**Exercise aim:** All of the data should be restated exactly as it stands.

**Provided entries:**
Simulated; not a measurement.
{"formula": "SmMn7O12", "space_group": "Im-3", "property": "Bader charges", "method": {"name": "r²SCAN+U (U = 1.7 eV on Mn), with Bader's analysis of the density", "program": "our DFT code", "known_error": "In our tests on ten compounds of lanthanides with 4f in the core, our DFT code's charge on the lanthanide was 0.03 to 0.08 e higher than VASP's, and no other element's differed by more."}, "notes": ["A Bader charge is not an oxidation state: in a salt it's usually smaller, and in an alloy it also counts how the atoms share the space.", "Our own script averages the atoms' charges, and gives any maximum of the density on a bond between two like atoms of a non-metal or metalloid to those atoms.", "Electrons between the atoms, as in an electride, count as an atom's unless the density has a maximum there.", "The remaining notes are on the crystal's structure and ground state.", "Sm is calculated as trivalent, with its 4f electrons held in the core, so their moment and levels are left out. Its PAW file is pslibrary's, regenerated with an added f projector that was set by agreement with VASP.", "r²SCAN+U can choose the wrong magnetic order, or give one to a crystal that really has none."], "caution": "The crystal's structure or ground state is in some doubt; see the notes after the results.", "values": {"mean_charges_e": {"Sm": 2.23, "Mn": 1.81, "O": -1.24}, "mean_basin_volumes_Å3": {"Sm": 14.3, "Mn": 8.2, "O": 11.3}}, "structure": {"cell": {"a": 7.451}, "sites": [["Sm", "2a", 0, 0, 0], ["Mn", "6b", 0, 0.5, 0.5], ["Mn", "8c", 0.25, 0.25, 0.25], ["O", "24g", 0, 0.1742, 0.3062]], "relaxed_in": "r²SCAN+U (U = 1.7 eV on Mn)", "starting_structure": "a calculated one from the Open Quantum Materials Database"}, "ground_state": {"method": "r²SCAN+U", "program": "our DFT code", "energy_above_hull_meV_per_atom": 27, "magnetic_order_without_4f_moments": "ferromagnetic", "kind_of_order_is_decided_in_this_method": false}, "notes_on_the_results": {"notes": ["The remaining notes are on the crystal's structure and ground state.", "The Mn ions lie on a symmetry axis and, by a rough count from the net moment, may have their d level partly filled, and no run started from a Jahn–Teller distortion that alternates from ion to ion. So r²SCAN+U could have missed a gap that needs such a distortion, or an order of the orbitals or charges.", "The crystal comes out as a metal with its U, which suits insulators: a U favours moments, and an order of charges or orbitals that would open a gap can be missed."]}, "run_times": {"this_property": ["Our DFT code, r²SCAN+U single point with Bader charges (20 atoms, 8×8×8 k-mesh, spin-polarised): 28 s on 16 vCPUs (AMD EPYC)."]}}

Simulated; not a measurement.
{"formula": "Y3Zn2Ga", "space_group": "P4/mmm", "property": "Bader charges", "method": {"name": "r²SCAN, with Bader's analysis of the density", "program": "our DFT code", "known_error": "In our tests on over 100 crystals, our DFT code's and VASP's mean charges of an element differed by 0.01 e in the median, and by about 0.3 e at most, in perchlorates, where our DFT code's match a calculation with all the electrons."}, "notes": ["A Bader charge is not an oxidation state: in a salt it's usually smaller, and in an alloy it also counts how the atoms share the space.", "Our own script averages the atoms' charges, and gives any maximum of the density on a bond between two like atoms of a non-metal or metalloid to those atoms.", "Electrons between the atoms, as in an electride, count as an atom's unless the density has a maximum there."], "caution": "The crystal's structure or ground state is in some doubt; see the notes after the results.", "structure": {"cell": {"a": 3.562, "c": 10.732}, "sites": [["Y", "1a", 0, 0, 0], ["Y", "2g", 0, 0, 0.3319], ["Zn", "2h", 0.5, 0.5, 0.1633], ["Ga", "1d", 0.5, 0.5, 0.5]], "relaxed_in": "r²SCAN", "starting_structure": "a calculated one from the Alexandria database"}, "values": {"mean_charges_e": {"Y": 1.48, "Zn": -1.43, "Ga": -1.56}, "mean_basin_volumes_Å3": {"Y": 17.5, "Zn": 27.2, "Ga": 29.3}}, "ground_state": {"method": "r²SCAN", "program": "our DFT code", "energy_above_hull_meV_per_atom": 32, "magnetic_order": "none"}, "notes_on_the_results": {"notes": ["The remaining notes are on the crystal's structure and ground state.", "Another structure of this formula, one from Alexandria in space group P-3m1, lies 11 meV per atom below the crystal."]}, "run_times": {"this_property": ["Our DFT code, r²SCAN single point with Bader charges (6 atoms, 600 k-points): 11 s on 4 vCPUs (AMD EPYC)."]}}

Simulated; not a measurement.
{"formula": "CoHf6Br15", "space_group": "Im-3m", "property": "electric field gradients and quadrupole couplings", "method": {"name": "r²SCAN+rVV10", "program": "dft", "known_error": "In our tests on 74 crystals, 83 quadrupole couplings of various elements lay typically 10% from the measured ones, and within 25% four times in five, though small ones can be far off."}, "notes": ["The gradients are for atoms at rest. Vzz is the tensor's principal value of largest size. A coupling is the size of eQVzz/h, for the isotope's tabulated quadrupole moment Q (Stone, IAEA, INDC(NDS)-0833, 2021). A site's number counts its element's sites in the structure's order.", "Spin–orbit coupling is left out, which can move the gradients at and beside Hf. In our tests it moved some heavy elements' by next to nothing, and Bi's in Bi₂Se₃ by over half.", "The remaining notes are on the crystal's structure and ground state.", "The gap of a halide in r²SCAN+rVV10 is typically 25 to 35% too narrow, by our tests."], "structure": {"cell": {"a": 10.585}, "sites": [["Co", "2a", 0, 0, 0], ["Hf", "12e", 0.2301, 0, 0], ["Br", "6b", 0, 0.5, 0.5], ["Br", "24h", 0, 0.2508, 0.2508]], "relaxed_in": "r²SCAN+rVV10", "starting_structure": "a guess, made by putting other elements into another crystal's structure, and relaxing or resizing it with learned potentials"}, "values": {"sites": {"Co": {"Vzz_1e21_V_per_m2": 0.0}, "Hf": {"Vzz_1e21_V_per_m2": -11.4, "asymmetry": 0.0, "isotope": "177Hf", "quadrupole_coupling_size_MHz": 928, "highest_NQR_line_MHz": 199}, "Br1": {"Vzz_1e21_V_per_m2": 28.3, "asymmetry": 0.0, "Vzz_axis": "along ⟨100⟩ (towards a neighbouring Hf)", "isotope": "79Br", "quadrupole_coupling_size_MHz": 211, "highest_NQR_line_MHz": 105}, "Br2": {"Vzz_1e21_V_per_m2": -13.7, "asymmetry": 0.01, "Vzz_axis": "along ⟨100⟩", "isotope": "79Br", "quadrupole_coupling_size_MHz": 102, "highest_NQR_line_MHz": 51.2}}}, "ground_state": {"method": "r²SCAN+rVV10", "program": "dft", "energy_above_hull_meV_per_atom": 0, "magnetic_order": "none"}, "notes_on_the_results": {"notes": ["By Löwdin's projections, Br1's p orbital along the axis of Vzz holds 1.69 electrons, and the two across it 1.90 each on average; Br2's p orbital along the axis of Vzz holds 1.84 electrons, and the two across it 1.72 each on average. These counts move charge from anions to cations, so they compare only between sites with like neighbours, and to about 0.03 electron. In our tests such counts followed large changes of a gradient, but not always those of about 10%."]}, "run_times": {"this_property": ["r²SCAN+rVV10 single point with electric field gradients (22 atoms, 4×4×4 k-mesh): 75 s on 4 vCPUs (Intel Xeon).", "r²SCAN+rVV10 single point (22 atoms, 4×4×4 k-mesh): 70 s on 4 vCPUs (Intel Xeon).", "Together these used 9.7 vCPU-minutes."]}}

**Solution to the exercise:**
Simulated; not a measurement.
{"formula": "SmMn7O12", "space_group": "Im-3", "property": "Bader charges", "method": {"name": "r²SCAN+U (U = 1.7 eV on Mn), with Bader's analysis of the density", "program": "our DFT code", "known_error": "In our tests on ten compounds of lanthanides with 4f in the core, our DFT code's charge on the lanthanide was 0.03 to 0.08 e higher than VASP's, and no other element's differed by more."}, "notes": ["A Bader charge is not an oxidation state: in a salt it's usually smaller, and in an alloy it also counts how the atoms share the space.", "Our own script averages the atoms' charges, and gives any maximum of the density on a bond between two like atoms of a non-metal or metalloid to those atoms.", "Electrons between the atoms, as in an electride, count as an atom's unless the density has a maximum there.", "The remaining notes are on the crystal's structure and ground state.", "Sm is calculated as trivalent, with its 4f electrons held in the core, so their moment and levels are left out. Its PAW file is pslibrary's, regenerated with an added f projector that was set by agreement with VASP.", "r²SCAN+U can choose the wrong magnetic order, or give one to a crystal that really has none."], "caution": "The crystal's structure or ground state is in some doubt; see the notes after the results.", "values": {"mean_charges_e": {"Sm": 2.23, "Mn": 1.81, "O": -1.24}, "mean_basin_volumes_Å3": {"Sm": 14.3, "Mn": 8.2, "O": 11.3}}, "structure": {"cell": {"a": 7.451}, "sites": [["Sm", "2a", 0, 0, 0], ["Mn", "6b", 0, 0.5, 0.5], ["Mn", "8c", 0.25, 0.25, 0.25], ["O", "24g", 0, 0.1742, 0.3062]], "relaxed_in": "r²SCAN+U (U = 1.7 eV on Mn)", "starting_structure": "a calculated one from the Open Quantum Materials Database"}, "ground_state": {"method": "r²SCAN+U", "program": "our DFT code", "energy_above_hull_meV_per_atom": 27, "magnetic_order_without_4f_moments": "ferromagnetic", "kind_of_order_is_decided_in_this_method": false}, "notes_on_the_results": {"notes": ["The remaining notes are on the crystal's structure and ground state.", "The Mn ions lie on a symmetry axis and, by a rough count from the net moment, may have their d level partly filled, and no run started from a Jahn–Teller distortion that alternates from ion to ion. So r²SCAN+U could have missed a gap that needs such a distortion, or an order of the orbitals or charges.", "The crystal comes out as a metal with its U, which suits insulators: a U favours moments, and an order of charges or orbitals that would open a gap can be missed."]}, "run_times": {"this_property": ["Our DFT code, r²SCAN+U single point with Bader charges (20 atoms, 8×8×8 k-mesh, spin-polarised): 28 s on 16 vCPUs (AMD EPYC)."]}}

Simulated; not a measurement.
{"formula": "Y3Zn2Ga", "space_group": "P4/mmm", "property": "Bader charges", "method": {"name": "r²SCAN, with Bader's analysis of the density", "program": "our DFT code", "known_error": "In our tests on over 100 crystals, our DFT code's and VASP's mean charges of an element differed by 0.01 e in the median, and by about 0.3 e at most, in perchlorates, where our DFT code's match a calculation with all the electrons."}, "notes": ["A Bader charge is not an oxidation state: in a salt it's usually smaller, and in an alloy it also counts how the atoms share the space.", "Our own script averages the atoms' charges, and gives any maximum of the density on a bond between two like atoms of a non-metal or metalloid to those atoms.", "Electrons between the atoms, as in an electride, count as an atom's unless the density has a maximum there."], "caution": "The crystal's structure or ground state is in some doubt; see the notes after the results.", "structure": {"cell": {"a": 3.562, "c": 10.732}, "sites": [["Y", "1a", 0, 0, 0], ["Y", "2g", 0, 0, 0.3319], ["Zn", "2h", 0.5, 0.5, 0.1633], ["Ga", "1d", 0.5, 0.5, 0.5]], "relaxed_in": "r²SCAN", "starting_structure": "a calculated one from the Alexandria database"}, "values": {"mean_charges_e": {"Y": 1.48, "Zn": -1.43, "Ga": -1.56}, "mean_basin_volumes_Å3": {"Y": 17.5, "Zn": 27.2, "Ga": 29.3}}, "ground_state": {"method": "r²SCAN", "program": "our DFT code", "energy_above_hull_meV_per_atom": 32, "magnetic_order": "none"}, "notes_on_the_results": {"notes": ["The remaining notes are on the crystal's structure and ground state.", "Another structure of this formula, one from Alexandria in space group P-3m1, lies 11 meV per atom below the crystal."]}, "run_times": {"this_property": ["Our DFT code, r²SCAN single point with Bader charges (6 atoms, 600 k-points): 11 s on 4 vCPUs (AMD EPYC)."]}}

Simulated; not a measurement.
{"formula": "CoHf6Br15", "space_group": "Im-3m", "property": "electric field gradients and quadrupole couplings", "method": {"name": "r²SCAN+rVV10", "program": "dft", "known_error": "In our tests on 74 crystals, 83 quadrupole couplings of various elements lay typically 10% from the measured ones, and within 25% four times in five, though small ones can be far off."}, "notes": ["The gradients are for atoms at rest. Vzz is the tensor's principal value of largest size. A coupling is the size of eQVzz/h, for the isotope's tabulated quadrupole moment Q (Stone, IAEA, INDC(NDS)-0833, 2021). A site's number counts its element's sites in the structure's order.", "Spin–orbit coupling is left out, which can move the gradients at and beside Hf. In our tests it moved some heavy elements' by next to nothing, and Bi's in Bi₂Se₃ by over half.", "The remaining notes are on the crystal's structure and ground state.", "The gap of a halide in r²SCAN+rVV10 is typically 25 to 35% too narrow, by our tests."], "structure": {"cell": {"a": 10.585}, "sites": [["Co", "2a", 0, 0, 0], ["Hf", "12e", 0.2301, 0, 0], ["Br", "6b", 0, 0.5, 0.5], ["Br", "24h", 0, 0.2508, 0.2508]], "relaxed_in": "r²SCAN+rVV10", "starting_structure": "a guess, made by putting other elements into another crystal's structure, and relaxing or resizing it with learned potentials"}, "values": {"sites": {"Co": {"Vzz_1e21_V_per_m2": 0.0}, "Hf": {"Vzz_1e21_V_per_m2": -11.4, "asymmetry": 0.0, "isotope": "177Hf", "quadrupole_coupling_size_MHz": 928, "highest_NQR_line_MHz": 199}, "Br1": {"Vzz_1e21_V_per_m2": 28.3, "asymmetry": 0.0, "Vzz_axis": "along ⟨100⟩ (towards a neighbouring Hf)", "isotope": "79Br", "quadrupole_coupling_size_MHz": 211, "highest_NQR_line_MHz": 105}, "Br2": {"Vzz_1e21_V_per_m2": -13.7, "asymmetry": 0.01, "Vzz_axis": "along ⟨100⟩", "isotope": "79Br", "quadrupole_coupling_size_MHz": 102, "highest_NQR_line_MHz": 51.2}}}, "ground_state": {"method": "r²SCAN+rVV10", "program": "dft", "energy_above_hull_meV_per_atom": 0, "magnetic_order": "none"}, "notes_on_the_results": {"notes": ["By Löwdin's projections, Br1's p orbital along the axis of Vzz holds 1.69 electrons, and the two across it 1.90 each on average; Br2's p orbital along the axis of Vzz holds 1.84 electrons, and the two across it 1.72 each on average. These counts move charge from anions to cations, so they compare only between sites with like neighbours, and to about 0.03 electron. In our tests such counts followed large changes of a gradient, but not always those of about 10%."]}, "run_times": {"this_property": ["r²SCAN+rVV10 single point with electric field gradients (22 atoms, 4×4×4 k-mesh): 75 s on 4 vCPUs (Intel Xeon).", "r²SCAN+rVV10 single point (22 atoms, 4×4×4 k-mesh): 70 s on 4 vCPUs (Intel Xeon).", "Together these used 9.7 vCPU-minutes."]}}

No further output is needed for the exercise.